In a program using NVIDIA CUDA or AMD ROCm, CPU time spent waiting for GPU kernels to complete is shown in Purple in the Source code viewer.

Waiting For Accelerator Source code view

In this screenshot, a CPU was waiting for a GPU kernel to complete on the highlighted lines in the Source code viewer.

NVIDIA CUDA Kernel Analysis

When CUDA kernel analysis mode is enabled (see NVIDIA GPU profiling) Arm® MAP will also display data for lines inside CUDA kernels. These graphs show when GPU kernels were active, and for each kernel a breakdown of the different types of warp stalls that occurred on that line. The different types of warp stalls are listed in CUDA Kernel analysis.

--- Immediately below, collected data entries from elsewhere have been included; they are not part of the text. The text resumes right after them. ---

{"formula": "sliding vdW homobilayer of InSe (0° twist, initial stacking AbbA BccB, final stacking AbbA CaaC)", "case": "under a normal load of 8 GPa, stacking sequence read from the bottom, uppercase = anion", "xc": "optB86b-vdW", "remark": "not checked against measurements", "lattice constant (fixed at the lone layer's) [Å]": 4.022, "change in the electrostatic potential step (vacuum above minus below) [mV]": 20.6, "switchable 2D polarization (half the magnitude of the change in the vertical dipole per area) [pC/m]": 0.091, "2D elastic constant C11 of one layer [N/m]": 52.7, "2D elastic constant C12 of one layer [N/m]": 14.4}
{"formula": "bilayer MoS₂ (0° twist, sliding from AbA BcB to AbA CaC)", "case": "under a normal load of 4 GPa, stacking sequence read from the bottom, uppercase = anion", "xc": "rev-vdW-DF2", "remark": "not checked against measurements", "lattice constant (fixed at the lone layer's) [Å]": 3.163, "change in the electrostatic potential step (vacuum above minus below) [mV]": 224.3, "switchable 2D polarization (half the magnitude of the change in the vertical dipole per area) [pC/m]": 0.993, "2D elastic constant C11 of one layer [N/m]": 137.9, "2D elastic constant C12 of one layer [N/m]": 32.2}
First-principles data

According to r²SCAN+rVV10, orthorhombic CoTeI (Pmmn, No. 59) (+2.4% strain applied along the [100] axis) (remark: without LO-TO splitting) has a highest Γ-point phonon frequency of 251 cm^-1.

hexagonal FeInO3 [P63/mmc]
functional: r2SCAN meta-GGA
shear modulus: 74 GPa
Young's modulus E: 196 GPa

Cu2CdSnTe2S2 [Fmm2]
functional: r2SCAN meta-GGA
κ-weighted median phonon MFP (r2SCAN, BTE, 300 K): 99.6 nm
proportion of the scattering of heat-conducting phonons due to four-phonon processes at 300 K with the r²SCAN meta-GGA: 17.5 %

Ba3SeO6 [R-3], (01-12) surface
functional: r2SCAN meta-GGA
E_surf: 0.69 J m⁻²

monoclinic InTaO4
functional: Boltzmann equation in r2SCAN
proportion of κL due to wave-like phonon tunnelling at 300 K (Boltzmann equation, r2SCAN): 2.60 %
r2SCAN Boltzmann-transport lattice thermal conductivity anisotropy (highest/lowest direction) at 300 K: 1.68
lowest directional κL at 300 K (r2SCAN, phonon BTE): 9.54 W/(m K)
average phonon linewidth-to-frequency ratio at 300 K from the Boltzmann transport equation with r2SCAN: 1.42 %
avg. lattice thermal conductivity (LTC) at 300 K with the r2SCAN meta-GGA: 12.76 W/(m K)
DFT results

## amorphous Al$_2$O$_3$ on an amorphous InGaZnO$_4$ substrate, In atom (bonded to 5 O at 2.16 to 2.38 Å and 1 N at 2.21 Å; bonded to the added N; 1.0 Å into the amorphous InGaZnO4 from the interface) at an O vacancy with added NH (charge 0; 1.2 Å into the amorphous InGaZnO4 from the interface) in a stack
HSE06 ΔSCF results
remark: atoms' shifts narrowly missed their lab check; one small model of the interface
In 3d BE shift (reference: mean peak position inside the amorphous InGaZnO$_4$, defect absent): -0.27 eV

First-principles data

At the r²SCAN+U+rVV10 level, CuCrO4 in #63 shows a mass per unit volume of 4.31 g cm⁻³ and an energy relative to the most stable decomposition products of -23 meV per atom. At the r2SCAN level, a neutral vacant Ba site (Vac_Ba) in BaAg2Al3 in #191 shows a change in total supercell magnetisation on introducing a vacancy of 0.00 μ_B. According to r²SCAN+rVV10, Cs2CdTe2 in #72 has a modulus of rigidity of 5 GPa and a modulus of elasticity of 13 GPa. At the r²SCAN+rVV10 level, Hg2NpO4 in #2 shows a mass per unit volume of 10.10 g cm⁻³, an energy relative to the most stable decomposition products of 14 meV per atom and an E_coh of 4.37 eV atom⁻¹.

Refer to the tooltip or selected line display (NVIDIA GPU CUDA profiles) to get the exact breakdown, but in general:

Purple Selected. Instructions on this line were being executed on the GPU.
Dark Purple Not selected. This means warps on this line were ready to execute, but that there was no available SM to do the executing.
Red (various shades) Memory operations. Warps on this line were stalled waiting for some memory dependency to be satisfied. Shade of red indicates the type of memory operation.
Blue (various shades) Execution dependency. Warps on this line were stalled until some other action completes. Shade of blue indicates the type of execution dependency.

Note that warp stalls are only reported per-kernel, so it is not possible to obtain the times within a kernel invocation at which different categories of warp stalls occurred. As function calls in CUDA kernels are also automatically fully inlined it is not possible to see warp stalls for 'time spent inside function(s) on line' for GPU kernel code.

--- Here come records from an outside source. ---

Simulation summary

Mo$_{5}$Ti (100) (P2/m), 5.5 Å thin film | DFT-PBEsol | surface energy 3.47 J/m2
MgHgZn3S5 (R3m), (11-20) surface, 5.8 Å film | PET-OMAD-S (machine-learned potential) | surface energy 0.46 J/m2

At the r2SCAN+U level, CsCoO2 (space group C2/c, No. 15) shows a largest atomic magnetic moment of 2.71 μB, a net magnetization of 0.20 T and an E(lowest non-FM order) − E(FM) of -245 meV per magnetic atom. As measured, CsCoO2 (Cmce) has an ordered moment of 2.628 μB (for Co, 300 K, neutron powder diffraction).

At the DFT (r2SCAN) level, TiIn2Ge (space group I4/mmm, No. 139) (remark: the magnetic order is undecided) shows a largest atomic magnetic moment of 0.27 μB, a net magnetization of 0.04 T, a modulus of the electron spin polarization P(E_F) of 7 % and an E(lowest non-FM order) − E(FM) of 2 meV per magnetic atom.

According to r2SCAN+rVV10, Nb3V3S8 (space group Pmm2) has a largest atomic magnetic moment of 2.06 μB, a net magnetization of 0.00 T and an E(lowest non-FM order) − E(FM) of -145 meV per magnetic atom.

At the DFT (r2SCAN) level, La5GdTh8Pu (space group P3m1, No. 156) shows a largest atomic magnetic moment of 7.85 μB, a net magnetization of 0.00 T, a modulus of the electron spin polarization P(E_F) of 0.00 % and an E(lowest non-FM order) − E(FM) of -6 meV per magnetic atom.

Simulation summary

| Crystal | Symmetry | System | Method | Remark | Result | expt. |
|---|---|---|---|---|---|---|
| Sr2Pt3Zn6 | No. 189 | (10-10) surface plane, 20.0 Å film | SG4 | - | DOS near E_F (about ±0.2 eV) 0.379 states/eV per atom | - |
| GdLa2O3 | No. 164 | (10-10) surface plane, 12.2 Å film | DFT-PBEsol | - | total magnetic moment per atom 1.16 Bohr magnetons per atom | - |
| K3N | No. 193 | - | vdW-DF-C09 | - | DOS near E_F (about ±0.4 eV) 0.765 states/eV per atom | - |
| RuAl2 | No. 139 | - | revTPSS | - | calculated band gap 0.00 eV | RuAl2 (Fddd): band gap 0.3 eV (polycrystal, 95% dense, Arrhenius fit of resistivity above 500 K) |
| Nb5Mo4Co | No. 123 | (110) surface plane, 4.5 Å film | DFT-HSE06 | - | work function Φ 4.43 eV | - |
| NbNi2 | No. 139 | (001) surface plane, 3.9 Å film | DFT-HSE06 | doubtful: it includes the strain energy of another functional's geometry | E_surf 2.61 J/m^2 | - |
| Zn2HgO3 | No. 12 | - | DFT-PBEsol | - | incompressibility 140 GPa | - |
| In3Se4 | R-3m | Fe substituting for In (3-fold site), 1 in 12 | r2SCAN+D3(BJ) | - | unit-cell edge length a 3.979 angstrom; lattice constant c 37.98 angstrom; atomic volume change ΔΩ/Ω_0 -1.608 % | - |
| ordered In0.75Ga0.25Se0.75S0.25 | - | Pb-on-Ga substitution (Pb_Ga) in a sheet, 1 in 4 | r2SCAN+rVV10 | - | work function Φ 5.09 eV | - |
| Mg6GaO8 | No. 225 | neutral interstitial Mg (Mg_i), 30-atom cell, from the pure elements | vdW-DF-C09 | doubtful: it includes the strain energy of another functional's geometry | formation energy -8.30 eV | - |
| YSc2N3 | No. 129 | (100) surface plane, 6.5 Å film | MS-PBEl | doubtful: it includes the strain energy of another functional's geometry | E_surf 2.21 J/m^2 | - |
| TiTaIr2 | P4/mmm | Nb substituting for Ta, 1 in 8 | MACE-MPA-0 (machine-learned potential) | - | energy of substitution 0.05 eV | - |
| Sr3YIr8 | No. 8 | neutral interstitial He (He_i), 36-atom cell, from the pure elements | DFT-r2SCAN | - | formation energy 2.51 eV | - |
| UWB4 | No. 65 | - | DFT-r2SCAN | - | DOS near E_F (about ±0.4 eV) 0.486 states/eV per atom; degree of spin polarisation around E_F 28.06 % | - |
| Cu3GaAl2Se6 | C2 | P substituting for Se (site 4 of 6), 1 in 12 | DFT-HSE06 | doubtful: it includes the strain energy of another functional's geometry | energy of substitution 1.72 eV | - |
| 3R-YCuO2 | - | Rh-on-Cu substitution (Rh_Cu), 25% Rh | DFT-r2SCAN | - | calculated HOMO-LUMO gap 0.326 eV | - |
| Zn3Ga2Ge3N8 | P-4 | neutral Ge vacancy (site 2 of 2), 32-atom cell, from the pure elements | DFT-r2SCAN | - | formation energy 7.51 eV | - |
| Zr3TaTe8 | No. 166 | - | r2SCAN+D3(BJ) | - | unit-cell edge length a 7.787 angstrom; lattice constant c 21.01 angstrom; density 6.662 g/cc; mean nearest-neighbour distance 2.850 angstrom; average interlayer distance d 7.004 angstrom | - |
| RhCu5 | No. 65 | (100) surface plane, 7.3 Å film | DFT-PBEsol | - | E_surf 2.00 J/m^2 | - |
| Cd8MgSnS2Te4Se4 | No. 10 | - | DFT-r2SCAN | - | heat of formation -0.58 eV per atom | - |
| Ca4Mg | I4/m | - | r2SCAN+rVV10 | - | DOS near E_F (about ±0.2 eV) 1.076 states/eV per atom | - |
| B1 ThC | - | (001) surface plane, 10.6 Å film | DFT-r2SCAN | - | mean nearest-neighbour distance 2.457 angstrom; film thickness measured between the outermost atomic centers 7.953 angstrom; min. internuclear distance 2.444 angstrom | - |
| CaO | - | H-on-O substitution (H_O), 1 in 27 | DFT-r2SCAN | - | unit-cell edge length a 4.798 angstrom; average bond length at the dopant site (6 nearest neighbors) 2.497 angstrom; atomic volume change ΔΩ/Ω_0 0.211 % | - |
| Sb12Se2Te21 | No. 146 | middle pair | MACE-MPA-0+D3(BJ) (machine-learned potential) | doubtful: the cell's symmetry or starting geometry may have kept it from a lower structure | pair interaction energy E_int (negative values indicate attraction) -0.123 eV | - |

In this screenshot a CUDA kernel involving this line was running on this line 13.1% of the time, with most of the warps waiting for a memory access to complete. The colored horizontal range indicates when any kernel observed to be using this source line was on the GPU. The height of the colored region indicates the proportion of sampled warps that were observed to be on this line. See the NVIDIA CUPTI documentation at http://docs.nvidia.com/cuda/cupti/r_main.html#r_pc_sampling for more information on how warps are sampling.